The first votes to be cast in the 2020 Democratic presidential primary are still almost a year away and only a handful of potential candidates have announced their intention to run. Over the next few months, it is likely that more will enter the race and, in the lead-up to the debates this summer, all of the candidates will fill in the missing pieces of their platforms. All of that means that Democratic voters have a lot to learn before it comes time to commit to a particular candidate.
None of that has stopped pollsters from attempting to tell us who is leading the pack. A recent poll by Emerson of potential Iowa caucus-goers is pretty indicative of what we’ve seen from national polls so far.
Latest Iowa Poll: Biden leads among planned Democratic Caucus-goers with 29%, Kamala Harris following with 18% pic.twitter.com/qhr44qGV5v
— Emerson Polling (@EmersonPolling) February 2, 2019
That is the kind of result that could encourage Joe Biden to enter the race.

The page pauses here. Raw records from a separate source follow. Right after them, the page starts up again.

ML-r2SCAN predicts that amorphous silicon lanthanum oxynitride (La/(Si+La) = 0.07, N/(N+O) = 0.77) (remark: a learned potential made the glass) has a static dielectric constant of 9.
ML-r2SCAN predicts that amorphous In65Zn14B12As9 oxide (remark: a learned potential made the glass) has a static dielectric constant of 14.
ML-r2SCAN predicts that a-In0.32Ga0.27Sn0.22Al0.19O1.61 (remark: a learned potential made the glass) has a static dielectric constant of 13.
ML-r2SCAN predicts that a-Ge0.1As0.29Sb0.1Se0.51 (remark: a learned potential made the glass) has a static dielectric constant of 13.
ML-r2SCAN gives amorphous Si49Al27B24 oxynitride with 43% N (remark: a learned potential made the glass) a static dielectric constant of 6.5.
ML-r2SCAN predicts that a-Hf0.46Ba0.35Lu0.19O1.555 (remark: a learned potential made the glass) has a static dielectric constant of 15.
ML-r2SCAN predicts that a-Hf0.52Pb0.3Ta0.18O1.79 (remark: a learned potential made the glass) has a static dielectric constant of 21.
ML-r2SCAN predicts that a-Ge0.42Se0.47S0.11 (remark: a learned potential made the glass) has a static dielectric constant of 14.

Output of a DFT surrogate for materials that may not exist:

BaCa2MgSe4 (C2221) by ML-r²SCAN => electron DOS mass mde 0.57 m₀
Na2GaAlTe4 (I-4) by ML-r²SCAN+rVV10 => electron DOS mass mde 0.72 m₀
Ca2YNbS6 (P2_1/c) by ML-r²SCAN => electron DOS mass mde 1.18 m₀
Cs2Li2NpTe4 (P-3m1) by ML-r²SCAN+rVV10 => electron DOS mass mde 8.0 m₀
Fe2SnI6ClF (P-1) by ML-r²SCAN+U+rVV10 => electron DOS mass mde 8.6 m₀
CsSrFe2I8 (P-1) by ML-r²SCAN+U+rVV10 => electron DOS mass mde 10.3 m₀
Sr2CrUO6 (Fm-3m) by ML-r²SCAN+U => electron DOS mass mde 12.6 m₀
B11H17ClPd (P-1) by ML-r²SCAN+rVV10 => electron DOS mass mde 7.9 m₀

Properties predicted by machine learning (not simulated directly):

Task: estimate the ML-r2SCAN result for the Rh-Ir-Cu-Ga compound RhIrCuGa (F-43m).
Answer: formation energy -0.28 eV per atom

Q: What does ML-r2SCANh give for the barium calcium molybdenum oxide Ba15CaMo8O40 (P1)?
A: The formation energy is -2.79 eV per atom.

Q: What does ML-r2SCAN give for the Y-Fe-Pd compound Y2Fe3Pd (R-3m)?
A: The formation energy is -0.19 eV per atom.

Q: What does ML-PBEsol give for the Ba-Ag-Ga compound BaAg4Ga2 (Cmmm)?
A: The formation energy is -0.21 eV per atom.

Q: What does ML-r2SCAN+rVV10 give for Ba6RhBi2 (P21/c)?
A: The formation energy is -0.72 eV per atom.

Q: What does ML-r2SCAN+U give for the lithium chromium molybdenum oxide LiCrMo2O8 (P-1)?
A: The formation energy is -2.11 eV per atom.

Task: estimate the ML-r2SCAN+rVV10 result for Y4As2PTe (P2/m).
Answer: formation energy -1.83 eV per atom

Task: estimate the ML-r2SCAN+rVV10 result for the Tl-In-Pd compound TlIn2Pd3 (P-3m1).
Answer: formation energy -0.41 eV per atom

Q: What does ML-r2SCAN+rVV10 give for the Ag-Ca-Pd compound Ag3CaPd2 (C2/m)?
A: The formation energy is -0.29 eV per atom.

Task: estimate the ML-r2SCAN+U result for the lanthanum manganese tin oxide La2MnSnO6 (R-3).
Answer: formation energy -2.94 eV per atom

Task: estimate the ML-r2SCAN result for the potassium cerium fluoride K3CeF7 (P42/n).
Answer: formation energy -3.54 eV per atom

Task: estimate the ML-r2SCAN result for the Ni-Co-Ru compound NiCo4Ru (F-43m).
Answer: formation energy 0.12 eV per atom

Q: What does ML-HSE06 give for Zn2LiBSe4 (Pmc21)?
A: The formation energy is -0.77 eV per atom.

Q: What does ML-r2SCAN give for the Mg-Co-Pd compound MgCo6Pd4 (P-6m2)?
A: The formation energy is 0.00 eV per atom.

Task: estimate the ML-HSE06+D3 result for In2BaGeTeS5 (P31).
Answer: formation energy -0.92 eV per atom

Q: What does ML-r2SCAN give for the barium mercury molybdenum oxide Ba2HgMoO6 (I4/m)?
A: The formation energy is -2.28 eV per atom.

Q: What does ML-r2SCAN+U give for the magnesium vanadium gallium oxide MgV4GaO10 (P312)?
A: The formation energy is -2.46 eV per atom.

Task: estimate the ML-r2SCAN result for the titanium telluride Ti12Te7 (P-6).
Answer: formation energy -0.56 eV per atom

Q: What does ML-r2SCANh give for LiHoSe2 (R-3m)?
A: The formation energy is -2.02 eV per atom.

Task: estimate the ML-r2SCAN+U result for the gallium zirconium tantalum oxide GaZr2TaO8 (I-4).
Answer: formation energy -3.28 eV per atom

Q: What does ML-r2SCAN give for the magnesium manganese antimonide MgMnSb (Pnma)?
A: The formation energy is -0.27 eV per atom.

Task: estimate the ML-r2SCAN+rVV10 result for the sodium actinium sulfide NaAcS2 (I41/amd).
Answer: formation energy -2.12 eV per atom

Q: What does ML-r2SCAN+rVV10 give for C18H13ClN2O2 (P-1)?
A: The formation energy is -0.09 eV per atom.

Task: estimate the ML-r2SCAN+U result for CsTa(O2)2 (I41/a).
Answer: formation energy -2.35 eV per atom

Pb2(BO3)Br (space group P321), bromine vacancy defect by ML-DD-RSH-CAM (remark: further charges may be stable) → charge-state transition level (+1/0) referenced to the VBM 4.32 eV
RbAlMo2O8 (space group C2/m) by ML-HSE06 → ε_inf 2.80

Learned estimates of DFT results for known or invented materials (not first-principles results).

ML-r2SCAN+U+rVV10 run on Na2GeCl6 [R-3] finished: hole mass = 3.5 m_0
ML-r2SCAN+rVV10 run on Cs6Ni3As2P12 [Cmcm] finished: hole mass = 3.6 m_0
ML-r²SCAN run on Ca1 Cd3 La2 S6 Te1 [Pnma] finished: hole mass = 0.88 m_0
ML-r²SCAN run on Ce1 F6 Sr1 [R-3] finished: hole mass = 10.8 m_0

Within ML-DFT-r2SCAN, the (015) surface of Ba2CdO3 (Immm) is found to have an ionization potential of 3.28 eV.
tetragonal sodium cesium beryllium hydride Na2CsBe2H7 (P-42_1m, #113) was studied in ML-DFT-r2SCAN, where its effective mass of a hole (m*_h) equals 2.61 m_0.
a-Ge44Si16Sb13Te8S19 (at.%) was studied in an ML model of a learned potential, where its mass per unit volume equals 4.30 g/cm3.
AlVO4 (P21/c) was studied in ML-DFT-r2SCAN, where its total (electronic + ionic) dielectric constant equals 8.9.
cubic TaN(100) with a cubic GaSb(110) overlayer was studied in ML-r²SCAN+rVV10 (remark: this method failed a lab check), where its work of separation per unit area equals 1.14 J m-2.
The (10-10) surface of Sr3Zr3O6(BO3)2 (P31m) was studied in ML-DFT-r2SCAN, where its ionization potential equals 5.81 eV.
a-In18Ge18Se64 (at.%) was studied in ML-r²SCAN with HSE06's shift (remark: a learned potential made the glass; this method failed a lab check), where its estimated Tauc band gap equals 1.51 eV.
monoclinic sodium scandium silver fluoride NaSc2AgF14 (P2_1, #4) was studied in ML-DFT-HSE06, where its electronic contribution to the dielectric constant equals 2.59.
tetragonal Nb4O5(100) with an orthorhombic HfSi2(021) overlayer was studied in ML-r²SCAN+rVV10 (remark: this method failed a lab check), where its work of separation per unit area equals 2.96 J m-2.
the β-AlGaO3/β-Al0.75In0.5Ga0.75O3 interface, (010) orientation, at the in-plane lattice constant of β-Al0.25Ga1.75O3 was studied in an ML model of a dielectric-dependent hybrid + SOC (remark: this method failed a lab check), where its valence-band edge of β-AlGaO3 above that of β-Al0.75In0.5Ga0.75O3 equals -0.07 eV.
Within ML-r²SCAN+rVV10, amorphous Si23Ge21Te56 (remark: a learned potential made the glass) is found to have a density (d) of 4.72 g/cm3.
Within ML-r²SCAN+rVV10, cubic Sc4C3(100) with a tetragonal TmOI(001) overlayer (remark: this method failed a lab check) is found to have a work of separation per unit area of 0.39 J m-2.
Within ML-DFT-r2SCAN, monoclinic cesium sodium beryllium fluoride Cs3NaBe2F8 (C2, #5) is found to have a heat of formation of -3.29 eV/atom.
Within ML-HSEsol, monoclinic MgNaBS3 (Cc, #9) is found to have a total (electronic + ionic) dielectric constant of 7.0.
Within ML-DFT-HSE06, triclinic C11H12N4O7S (P1, #1) is found to have an estimated electronic band gap of 3.22 eV.
Within ML-DFT-r2SCAN, Li8GeO3N2 (I-4m2) is found to have an estimated electronic band gap of 3.32 eV.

Q: What does ML-r²SCAN+U shifted to the HSE06 gap give for triple perovskite barium nickel niobate?
A: The estimated absorption onset energy minus bandgap is 0.320 eV.

Task: estimate the ML-r²SCAN+U result for BaCa3Mn2O8 in P4mm.
Answer: d ln M/d ln V 0.45

Q: What does ML-r²SCAN + SOC give for Ca9In10Si12O48 in Pca21, no. 29?
A: The spin-orbit-induced spin splitting in the conduction band is 0.0 meV.

Q: What does ML-r²SCAN+rVV10 give for C6H4BrHgBiO2 in C2/c, no. 15?
A: The energy distance from the lowest conduction band to the next is 0.02 eV.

At the ML-r2SCAN + spin-orbit coupling level, orthorhombic Cs2AuBr [Cmcm] shows a SOC-corrected r2SCAN band gap of 0.73 eV.

At the ML-r2SCAN + spin-orbit coupling level, orthorhombic Ba3SbP [Cmmm] shows a SOC-corrected r2SCAN band gap of 0.44 eV.

According to ML-r2SCAN + spin-orbit coupling, monoclinic C4H5FO2 [P21/c] has a SOC-corrected r2SCAN band gap of 4.20 eV.

According to ML-r2SCAN + spin-orbit coupling, trigonal LaY(PO4)2 [P-3m1] has a SOC-corrected r2SCAN band gap of 4.60 eV.

At the ML-r2SCAN + spin-orbit coupling level, hexagonal BiYMoO6 [P63mc] shows a SOC-corrected r2SCAN band gap of 1.72 eV.

At the ML-r2SCAN + spin-orbit coupling level, Cs6Tl3Cd3At10Br5 [C2/m] shows a SOC-corrected r2SCAN band gap of 1.95 eV.

At the ML-r2SCAN + spin-orbit coupling level, orthorhombic C6H2Na2Ir2O4 [Pnma] shows a SOC-corrected r2SCAN band gap of 0.64 eV.

According to ML-r2SCAN + spin-orbit coupling, orthorhombic C15H18S2O5 [Imm2] has a SOC-corrected r2SCAN band gap of 3.31 eV.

A fitted model's guesses for materials that may not exist (not first-principles results).

Pd3Ag6Ga18Al5Mg4 (C2/m) by ML-DFT-r2SCAN -> resistivity–mean free path product along the worst axis 29.0 ×10⁻¹⁶ Ω m²
In4IrNiTi2 (I4mm) by ML-DFT-r2SCAN -> resistivity–mean free path product along the worst axis 54 ×10⁻¹⁶ Ω m²
SnRhIn (P-62m) by ML-DFT-r2SCAN -> resistivity–mean free path product along the worst axis 20.1 ×10⁻¹⁶ Ω m²
AgCu2Al4TmSr2 (Pmmm) by ML-DFT-r2SCAN -> resistivity–mean free path product along the worst axis 30.6 ×10⁻¹⁶ Ω m²
Zn4Pt2Ba3 (C2/m) by ML-DFT-r2SCAN -> resistivity–mean free path product along the worst axis 28.2 ×10⁻¹⁶ Ω m²
Pt3V (I4/mmm) by ML-DFT-r2SCAN -> resistivity–mean free path product along the worst axis 18.0 ×10⁻¹⁶ Ω m²
IrNi3Ca2As4 (P-4m2) by ML-DFT-r2SCAN -> resistivity–mean free path product along the worst axis 31.0 ×10⁻¹⁶ Ω m²
Be3Ni2B (R-3m) by ML-DFT-r2SCAN -> resistivity–mean free path product along the worst axis 12.3 ×10⁻¹⁶ Ω m²
N6FeGa2 (P-62m) by ML-DFT-r2SCAN -> resistivity–mean free path product along the worst axis 112 ×10⁻¹⁶ Ω m²
Rh5TaBa6 (Cmmm) by ML-DFT-r2SCAN -> resistivity–mean free path product along the worst axis 51 ×10⁻¹⁶ Ω m²
WTa4Hf (C2/m) by ML-DFT-r2SCAN -> resistivity–mean free path product along the worst axis 8.7 ×10⁻¹⁶ Ω m²
TiMg2Rh5Sr2 (P4/mbm) by ML-DFT-r2SCAN -> resistivity–mean free path product along the worst axis 24.6 ×10⁻¹⁶ Ω m²
Au3Mg2Sb (P6/m) by ML-DFT-r2SCAN -> resistivity–mean free path product along the worst axis 21.3 ×10⁻¹⁶ Ω m²
Ti6InSb2 (P-62m) by ML-DFT-r2SCAN -> resistivity–mean free path product along the worst axis 74 ×10⁻¹⁶ Ω m²
BiInMg2Y6La14 (Amm2) by ML-DFT-r2SCAN -> resistivity–mean free path product along the worst axis 52 ×10⁻¹⁶ Ω m²
In5Al5Sc2Y2 (P-62m) by ML-DFT-r2SCAN -> resistivity–mean free path product along the worst axis 27.8 ×10⁻¹⁶ Ω m²
Pd5Pt (P4/mmm) by ML-DFT-r2SCAN -> resistivity–mean free path product along the worst axis 7.2 ×10⁻¹⁶ Ω m²
V5NbC4 (C2/m) by ML-DFT-r2SCAN -> resistivity–mean free path product along the worst axis 24.4 ×10⁻¹⁶ Ω m²
FeZr7Sb3P2 (Cm) by ML-DFT-r2SCAN -> resistivity–mean free path product along the worst axis 68 ×10⁻¹⁶ Ω m²
Sr2Si6GeAs (C2/m) by ML-DFT-r2SCAN -> resistivity–mean free path product along the worst axis 110 ×10⁻¹⁶ Ω m²
CuPd6Ca2As (C2/m) by ML-DFT-r2SCAN -> resistivity–mean free path product along the worst axis 30.3 ×10⁻¹⁶ Ω m²
La3PdZn3Ge2 (P-62m) by ML-DFT-r2SCAN -> resistivity–mean free path product along the worst axis 35.4 ×10⁻¹⁶ Ω m²
La2NiAu3Cu4 (P-4m2) by ML-DFT-r2SCAN -> resistivity–mean free path product along the worst axis 24.9 ×10⁻¹⁶ Ω m²
Hg3Ho (P63/mmc) by ML-DFT-r2SCAN -> resistivity–mean free path product along the worst axis 14.8 ×10⁻¹⁶ Ω m²
AlNi6Sb (P4/mmm) by ML-DFT-r2SCAN -> resistivity–mean free path product along the worst axis 33.7 ×10⁻¹⁶ Ω m²
Zn2PtAl6 (Ama2) by ML-DFT-r2SCAN -> resistivity–mean free path product along the worst axis 19.3 ×10⁻¹⁶ Ω m²
Ag3SnY4 (P4/mmm) by ML-DFT-r2SCAN -> resistivity–mean free path product along the worst axis 22.7 ×10⁻¹⁶ Ω m²
La10Ge3Sb2C (Cmc21) by ML-DFT-r2SCAN -> resistivity–mean free path product along the worst axis 69 ×10⁻¹⁶ Ω m²
CuIn6Mg11Sr6 (P3) by ML-DFT-r2SCAN -> resistivity–mean free path product along the worst axis 42.1 ×10⁻¹⁶ Ω m²
Pd2YCaGe4 (Amm2) by ML-DFT-r2SCAN -> resistivity–mean free path product along the worst axis 30.7 ×10⁻¹⁶ Ω m²
PbAgBa (P63/mmc) by ML-DFT-r2SCAN -> resistivity–mean free path product along the worst axis 65 ×10⁻¹⁶ Ω m²
HfTaW6 (P-6m2) by ML-DFT-r2SCAN -> resistivity–mean free path product along the worst axis 10.8 ×10⁻¹⁶ Ω m²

# Machine-learning estimates for possibly hypothetical materials (not simulated directly)

Task: estimate the ML-r2SCAN and r2SCAN+rVV10 result for Cs2Ba3Ni2Te2S10 (C2/m).
Answer: ε(0) 12.9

Task: estimate the ML-r2SCAN+rVV10 result for the (201) face of Rb2BiSbPb2 [Pnma, #62].
Answer: VBM depth below vacuum 3.19 eV

Task: estimate the ML-HSE result for As on Cl's site in Ca3AsCl3 [Pm-3m] (remark: further charges may be stable).
Answer: (0/-) level relative to the valence band maximum 0.82 eV

Task: estimate the ML-r2SCAN+rVV10 with HSE06 band edges result for Mo(110) on In2O3(11−20) (corundum structure).
Answer: barrier height ΦBn -0.74 eV

Task: estimate the ML-r2SCAN+rVV10 with HSE06 band edges result for the rhombohedral nickel subsulfide (21-31)/tetragonal neodymium oxytelluride (103) interface (remark: this method failed a lab check; 4f levels left out).
Answer: barrier height ΦBn 1.54 eV

Q: What does ML-HSE06 + spin-orbit coupling give for the AlP0.8125As0.1875/Al0.9375In0.0625P interface grown on GaAs(001) (remark: this method failed a lab check)?
A: The ΔEc (In0.0625Al0.9375P relative to AlAs0.1875P0.8125) is -0.01 eV.

Q: What does ML-HSE give for Rb9Ba8Pu6Ge2O23 [I-4, #82]?
A: The predicted band gap is 0.52 eV.

Task: estimate the ML-r2SCAN+rVV10 result for Cmcm Gd3NbO7(111) on P2/c ScNbO4(010) (remark: this method failed a lab check).
Answer: ideal work of separation (W_sep) 1.65 J/m2

Task: estimate the ML-r2SCAN+rVV10 result for orthorhombic barium magnesium fluoride (010) with a rhombohedral RbTbSe2(0001) overlayer (remark: this method failed a lab check).
Answer: ideal work of separation (W_sep) 0.27 J/m2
According to ML-r2SCAN+rVV10, the tungsten diselenide (0001)/scandium niobate (110) interface, coincidence cell 2 has a shortest interatomic distance across the interface of 2.96 Å.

Within ML-r2SCAN shifted to the HSE06 gap, monoclinic Ag$_3$Cl$_2$F in C2, no. 5 is found to have a linear absorption coefficient (direct transitions, 589 nm) of 0.0 per μm. triclinic SrCuCd(PO$_4$)$_2$ in P-1, no. 2 was studied in ML-r2SCAN shifted to the HSE06 gap, where its linear absorption coefficient (direct transitions, 589 nm) equals 0.0 per μm. triclinic C$_{20}$H$_{39}$Bi$_5$O$_7$ in P1, no. 1 was studied in ML-r2SCAN+rVV10 shifted to the HSE06 gap, where its linear absorption coefficient (direct transitions, 589 nm) equals 0.0 per μm. Within ML-r2SCAN shifted to the HSE06 gap, monoclinic Ta$_3$Ga$_2$O$_7$F$_7$ in Pc, no. 7 is found to have a linear absorption coefficient (direct transitions, 589 nm) of 0.0 per μm. Within ML-r2SCAN+U shifted to the HSE06 gap, NdSi₂O₄ in C2/c, No. 15 is found to have a linear absorption coefficient (direct transitions, 589 nm) of 0.0 per μm. Within ML-r2SCAN+rVV10 shifted to the HSE06 gap, Rb2PuBr4Cl2 in C2/m is found to have a linear absorption coefficient (direct transitions, 589 nm) of 0.0 per μm. Within ML-r2SCAN shifted to the HSE06 gap, K₄OIBr in I4mm, No. 107 is found to have a linear absorption coefficient (direct transitions, 589 nm) of 0.0 per μm. Within ML-r2SCAN shifted to the HSE06 gap, trigonal K$_3$AgMo$_2$O$_8$ in P-3m1, no. 164 is found to have a linear absorption coefficient (direct transitions, 589 nm) of 0.0 per μm.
A fitted model's guesses for possibly hypothetical materials:

formula; symmetry; functional; E_coh with spin-orbit coupling [eV per atom]
RbCa4Sb2P; P4/mmm; ML-r²SCAN+rVV10; 3.41
Cu3CoTe2S2; #35; ML-DFT-r2SCAN; 3.45
Nb6Pt4WAu6; #187; ML-DFT-r2SCAN; 5.54
MgRh4In3; #164; ML-DFT-r2SCAN; 4.24
Ca8La16Ni7Ir; #107; ML-DFT-r2SCAN; 3.81
Ni3Sn2S2; #199; ML-DFT-r2SCAN; 3.97
LaZn5; #71; ML-DFT-r2SCAN; 2.24
Mg6GaSn2; #71; ML-DFT-r2SCAN; 2.26
MgRh2Al; #123; ML-DFT-r2SCAN; 4.84
Y6SnSb5; #12; ML-r²SCAN+rVV10; 4.82
AlNpO4; #65; ML-DFT-r2SCAN; 6.38
PdNi12Au3; P4/mmm; ML-DFT-r2SCAN; 4.27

Neural-network predictions for possibly hypothetical materials (not first-principles results)

GaSb/InₓAl₁₋ₓAs (x = 0.5) on a (001) GaAs substrate by ML-HSE06+SOC (remark: this method failed a lab check) -> VBO (GaSb relative to In₀.₅Al₀.₅As) 1.28 eV
In₀.₆₂₅Al₀.₀₆₂₅Ga₀.₃₁₂₅As₀.₆₂₅P₀.₃₇₅/ZnSe₁₋ₓTeₓ (x = 0.1875) on a (001) In₀.₁₈₇₅Al₀.₈₁₂₅As substrate by ML-HSE06+SOC (remark: this method failed a lab check) -> VBO (In₀.₆₂₅Al₀.₀₆₂₅Ga₀.₃₁₂₅As₀.₆₂₅P₀.₃₇₅ relative to ZnSe₀.₈₁₂₅Te₀.₁₈₇₅) 0.49 eV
compound, space group, theory, R at λ = 450 nm [%]
LaHf3TiAlPt8, "P3m1, trigonal", ML-r²SCAN, 46.3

# Values estimated by a neural network for possibly hypothetical materials (not first-principles results)

ML-DFT (r2SCAN) run on orthorhombic Ni-Al compound Ni5Al3 (No. 65) finished: bulk modulus K = 190 GPa
ML-r2SCAN+rVV10 run on triclinic In2Na2OSSe2 (No. 2) finished: r2SCAN-BTE orientationally averaged lattice thermal conductivity at 300 K in the isotopically pure limit = 1.3 W m⁻¹ K⁻¹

A fitted model's guesses (not calculations).

We ran ML-r²SCAN+rVV10 on Ge2Se5 in I4/mcm and found that its shear modulus is 10.7 GPa.
We ran ML-DFT-r2SCAN on MgAg3B4 in Immm and found that its shear modulus is 59 GPa.
We ran ML-r²SCAN+rVV10 on KNaHfTeSe6 in P312 and found that its shear modulus is 12.1 GPa.
When Zn2Pd4Y3 in C2/m is calculated with ML-DFT-r2SCAN, the shear modulus is 24.4 GPa.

## YRuS4 (space group P21/c), (001) surface, from the bulk band edges
ML-r2SCAN results
ionization energy: 5.14 eV

## GaAs0.625P0.375–GaAs0.5P0.5 heterointerface, pseudomorphic on GaAs(001)
ML-HSE06 + SOC results
remark: this method failed a lab check
electron barrier from the first layer into the second: 0.06 eV

## MgCdS2 (space group Pna21), P on S's site
an ML model of the study of a defect (r²SCAN+rVV10, against HSE06's band edges) results
remark: further charges may be stable
defect's formation energy in mid-gap, under the growth that favours it: 1.58 eV

## amorphous SiO2/HfO2 with a dipole layer of Ce oxide (3.6×10¹⁴ cations/cm²)
ML-r2SCAN results
remark: a learned potential made the glass; this method failed a lab check; the HfO2 is largely crystalline
threshold shift: -0.486 V

## AgScCr2O8·2H2O (space group P-1), (001) surface, from the bulk band edges
ML-r2SCAN results
ionization energy: 6.70 eV

## bilayer TiVSe4
ML-r²SCAN+rVV10 results
remark: this method failed a lab check
work of separation: 0.349 J/m²

## SrAgScTe3(100) surface (space group P2_1/m), from the bulk band edges
ML-r²SCAN+rVV10 results
ionization energy: 4.52 eV

## ordered Sr2AlGaTe2.5S2.5 (space group P2_1/m), N_Te
ML-DD-RSH-CAM results
remark: further charges may be stable
transition level above valence band (+1/0): 0.34 eV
| formula | theory | remark | ΦBn [eV] |
|---|---|---|---|
| tantalum tetratelluride (100)/hafnium trisulfide (001) | ML-r2SCAN+rVV10 with HSE06 band edges | this method failed a lab check | 0.4 |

film of Si0.8La0.2O1.38N0.35 on 4H-SiC
functional: ML-r2SCAN with hybrid band edges
remark: a learned potential made the glass; this method failed a lab check
electron barrier: 2.25 eV

film of Tb0.9Sn0.1O1.55 on WS2 monolayer
functional: ML-r2SCAN with hybrid band edges
remark: a learned potential made the glass; this method failed a lab check; 4f levels left out
electron barrier: 2.59 eV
Estimates, from a fitted model

Table. ML-estimated incompressibility [GPa].
Zn3I2O8 is 45.5
Ru0.15Rh0.85 is 269
NaLa5Ti2S5O7 is 87
CuBi2S4 is 46.5
AgSe is 40.8
Sn2Ce is 59
CuV2O4 is 178
Ti2AlTe is 94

Neural-network predictions for known or invented materials (not simulated directly):

Formula & Symmetry & Functional & Result \\
\hline
Rb$_{2}$TcBr$_{5}$Cl & P-3m1 & ML-HSE06, on the structure from r²SCAN+rVV10 & electronic contribution to the relative permittivity at the HSE06 level 3.62 \\
TmBi$_{2}$O$_{4}$Cl & I4/mmm & ML-r²SCAN & high-frequency dielectric constant 5.15 \\
Zn$_{8}$In$_{6}$Co$_{3}$O$_{23}$ & P6$_{3}$/mmc & ML-r²SCAN & ε$_{∞}$ (r2SCAN) 5.70 \\
Li$_{2}$SnP$_{6}$O$_{18}$ & P1 & ML-HSE06 & high-frequency dielectric constant 2.41 \\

But a Washington Post/ABC News poll should provide a note of caution to both Biden and other contenders. Rather than give responders a list of names to chose from, they asked an open-ended question: “If the 2020 primary or caucus in your state were being held today, for whom would you vote?” Among Democrats and Democratic-leaning independents, 56 percent had no preference. For those who expressed a preference, no candidate even reached double digits.
A clear majority of Democratic voters haven’t made up their minds yet, which shouldn’t surprise anyone. When presented with evidence of that, most people assume that Biden’s lead in many polls is a matter of name recognition, which is probably true. But I think there’s more to it than that. During the 2016 primaries, most voters were asked to chose between Hillary Clinton and Bernie Sanders, so the latter is not an unknown quantity. But he still garners about half the level of support going to Biden.
That can provide us with some insight based on these early polls. I would suggest that Biden is a placeholder for respondents who are being asked to chose a candidate, but haven’t made up their minds yet. Rather than being an indication of support for his history as a senator or the platform he ran on in 1988 or 2008, it is very likely that it is his history as vice president that voters are responding to. Given that Obama left office with a 95 percent approval rating among Democrats, Biden’s support among primary voters makes sense.
If that assumption is correct, all we know at this point is that the Democratic field is pretty wide open for candidates to garner the support of voters who are naming Biden as their placeholder until they make up their minds. That bodes well for anyone who decides to claim Obama’s legacy and lays out a path to build on it.